Allison Hill, QIC, Ross Kent, NAB Asset Management, John-Pierre Couture, Hexavest and Nigel Wilkin-Smith, Future Fund.

Despite near term plans to maintain a neutral exposure to markets that are fully priced, the $150 billion Future Fund says that underlying structural risks to the global economy make valuations less compelling over the long term.

The sovereign wealth fund’s short-term view is that the investment environment is relatively benign but those conditions are masking a number of structural risks that could result in something like a financial crisis, said Nigel Wilkin-Smith, director, portfolio strategy at the Fund.

“The benign environment – reset by the US Federal Reserve to potentially lengthen this current cycle – actually creates more risk over a secular horizon,” he added.  “Consequently, we have to be careful about how we manage our risk profile.”

These comments were made at the Fiduciary Investors Symposium where panellists discussed the challenges of managing risk in  fragile times, diversification strategies and investing in illiquid alternatives.

Speaking of the growing risk of complexity, Wilkin-Smith said managing risk is tougher now as the Fund aims to generate a real return of 4 or 5 per cent which might require it to take a significant amount of risk, even though the Fund’s mandate demands acceptable, but not excessive, risk.

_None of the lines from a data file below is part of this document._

At the sX-LDA level, ZrTiTe2 [P-6m2, no. 187] (1 + 1 superlattice) shows a computed bandgap of 0.00 eV.

At the WC level, TlKS [Pnma, no. 62] shows a computed bandgap of 1.23 eV.

According to PBEsol+DMFT, Mn2CoIn [F-43m, no. 216] (remark: not the ground state) has a computed bandgap of 0.00 eV.

According to DFT (r2SCAN), Co4Pt2Al3Ga3 [Pmmm, no. 47] (1 + 1 superlattice) has a computed bandgap of 0.00 eV.

According to DFT (r2SCAN), SrNi2Ge [R-3m, no. 166] has a computed bandgap of 0.00 eV.

At the DFT (r2SCAN) level, Pt2Al [I4/mmm, no. 139] shows a computed bandgap of 0.00 eV.

At the hybrid DFT (HSE06) level, RuPtCoNi2Al3 [R3m, no. 160] (1 + 1 superlattice) shows a computed bandgap of 0.00 eV.

According to DFT-PBEsol, Nb2SeS [Pmm2] (1 + 1 superlattice) has a computed bandgap of 0.00 eV.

Calculations on Ga2 Se1 Te3 Tl2 (space group #42) with DFT (PBE) yield a directionally averaged hole effective mass (harmonic mean) of 0.522 m_0.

Also, he added, the Fund invests in taxpayer dollars and it is critical that taxpayers are not exposed to undue drawdown risk.

Allison Hill, director of investments at QIC, reinforces diversifying the portfolio as the best approach in a fragile environment, incorporating as many defensive elements as she can.

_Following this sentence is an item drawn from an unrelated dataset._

Compound	Space group	expt.	Theory	Result
AuCu intermetallic	P-6m2, #187	AuCu (phase not stated): formation enthalpy -0.0967 eV/atom (298.15 K)	RPA@r2SCAN	formation energy per atom 0.01 eV/atom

“We are still holding bonds despite their low yields. Moreover, we still maintain an exposure to foreign exchange in some countries to hopefully protect us in the event of a crisis,” she said.

To the investment specialist, the best defensive play is broad diversification going across all asset classes to smooth returns as much as possible.

“Our approach is to diversify sources of return and get equal risk from both bonds and equities,” she said.

The discussion turned to the robustness of illiquid alternative strategies given the current policy settings.

In terms of funding illiquid, or otherwise complex investments, Wilkin-Smith said he thinks about the required excess returns above appropriately chosen liquid proxies.

Importantly, he said, an analysis of the cost of capital is to some extent a function of the current portfolio’s structure.

“The more complex your portfolio structure, the higher the excess returns you should demand from illiquid or complex investments. Otherwise, they can be a cost to the portfolio in the limit,” he argued.

The portfolio strategist urged investors to be circumspect about the diversification benefits provided by absolute return strategies like hedge funds.

Over the last ten years, he added, these strategies probably haven’t delivered the outcomes expected by many investors.

“The past success of hedge fund strategies, whether discretionary or systematic, has, to some extent, hinged on the secular compression of interest rates, and broad hedge fund returns since the financial crisis have demonstrated that many of these strategies will struggle in an environment of low but stable interest rates.”

John-Pierre Couture, chief economist and portfolio manger of emerging markets at Hexavest, highlighted the refinancing tsunami that will hit the capital markets when companies rollover US$4 trillion of bonds within three years. This is roughly two-thirds of their outstanding debt.

“This is huge,” Couture said, adding that indications are that the economy will slow down at the same time the rollovers escalate.

The economist said deteriorating credit quality will lead to fallen angels and more corporate credit rating downgrades.

“The problem is half of the investment grade companies are rated triple-B just above high yield status.”

The share of bonds rated triple-B stood at nearly 54 per cent, the highest in records going back to 1980, according to OECD analysis

On the other hand, central banks are well aware of this situation and will do whatever it takes to makes sure those assets are refinanced,” Couture argued.

“To that end, I think the central banks will keep the flat yield curve as long as possible.”